LAZEDAR SAMOSA CHAAT

Winters are the perfect time to eat all your favourite delicacies and enjoy guilt free. Food like Chaat or Gajar ka Halwa has its own charm during the season especially as holi around.  Chaat means to lick, which I assume comes from the fact that the spices linger on your taste buds and you literally lick your fingers. The most important ingredient in chaat is the masala—a nice amalgamation of amchoor, kala namak (rock salt), cumin, dried ginger, coriander, black pepper, red chilli, and salt. It is believed that chaat originated in the royal kitchen of the great emperor Shah Jahan. Once he fell ill, and the Shahi Hakim instructed him to strengthen his immunity by consuming food which is loaded with spice but really light on the stomach. Hence, the famous chaat was invented.
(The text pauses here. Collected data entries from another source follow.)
DFT results

Ti2PtPdIn2 in P-6m2, #187, Pb substitutional on In (next to 3 Pd, 2 Pt and 6 Ti), 1 in 12 by HSE06 hybrid DFT (remark: doubtful) → substitution energy E_sub 0.72 eV
Zr6IrSn2 in P-62m, #189, Bi substitutional on Sn, 1 in 6 by HSE06 hybrid DFT → substitution energy E_sub 0.23 eV
chalcopyrite CuAlS2 in I-42d, Bi substituting for Cu, 1 in 8 by r2SCAN+SOC (remark: doubtful: it includes the strain energy of another functional's geometry) → substitution energy E_sub 3.43 eV
TaNO in C2/m, Re substituting for Ta (next to 3 N and 3 O), 1 in 12 by SevenNet-l3i5 (machine-learned potential) → substitution energy E_sub 4.75 eV
LiLa2AuO2Se2 in P-4m2, #115, Cd substitutional on Li, 1 in 4 by PET-OMat-S (machine-learned potential) → substitution energy E_sub 2.02 eV
FeCo2Ga in Fm-3m, #225, Ge substitutional on Fe, 1 in 8 by PET-OMat-S (machine-learned potential) → substitution energy E_sub 0.14 eV
B1 ScSe, Nb substitutional on Sc, 1 in 16 by r2SCAN+SOC (remark: doubtful) → substitution energy E_sub 2.70 eV
Mg3CdZn2O6 in Pmm2, #25, Cu substitutional on Zn (site 1 of 2), 1 in 8 by r2SCAN+rVV10 (remark: doubtful: it includes the strain energy of another functional's geometry) → substitution energy E_sub 2.56 eV
Nb3GaC in Cmcm, Ti substituting for Nb (14-fold site), 1 in 18 by HSE06 hybrid DFT → substitution energy E_sub -0.29 eV
In2Al4P3As3 in P3m1, Ge substituting for In (next to 3 As and 1 P), 1 in 8 by AM05 (remark: doubtful: it includes the strain energy of another functional's geometry) → substitution energy E_sub 0.84 eV
In4PAs3 in Pm, #6, S substitutional on P, 1 in 4 by PET-MAD-S 1.6+D3(BJ) (machine-learned potential) → substitution energy E_sub -0.73 eV
Ag4TeSe5 in I4/m, Bi substituting for Se (next to 5 Ag and 1 Te), 1 in 15 by DFT (PBEsol) → substitution energy E_sub 0.40 eV
low-pressure Mg3BN3, Ta substitutional on Mg (3-fold site), 1 in 24 by DFT (PBEsol) (remark: doubtful) → substitution energy E_sub 2.14 eV
Mo2C in P-31m, #162, Au substitutional on Mo, 1 in 18 by r2SCAN-L (remark: doubtful: it includes the strain energy of another functional's geometry) → substitution energy E_sub 2.50 eV
RbKAuSb in P21/m, Ca substituting for Rb, 1 in 8 by DFT (PBEsol) (remark: doubtful) → substitution energy E_sub 0.32 eV
CV2 in P-3m1, Y substituting for V, 1 in 18 by HSE06 hybrid DFT → substitution energy E_sub 3.54 eV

These snacks, traditionally sold from carts that line the streets of major cities in India, are said to have originated in Uttar Pradesh.

Ingredients :

2 Potato pea / veg Samosas
1 cup chilled curd
1/2 cup mint coriander chutney
1/2 cup sweet tamarind dates chutney
1 onion finely chopped
1 tomato finely chopped
1/2 tsp red chilli powcer
1/2 tsp roasted cumin powder
1/2 tsp chaat masala pd
1/4 tsp kala namak
1/2 lime
1/2 cup sev
1/4 cup finely chopped coriander leaves

Method :

1. Heat a tawa and slightly roast the samosas on medium heat. When crispy remove and keep aside.
2. Flatten and spread them on the serving dish as the base of the chaat.
3. Pour the chilled and thoroughly whisked curd over the samosas.
4. Top with chopped onion, tomatoes, chutneys, spice powders, sev, coriander leaves and finally squeeze the lime juice.
5. Serve immediately.

Compared to the western concept of fast food, I personally believe Indian chaat is relatively healthier.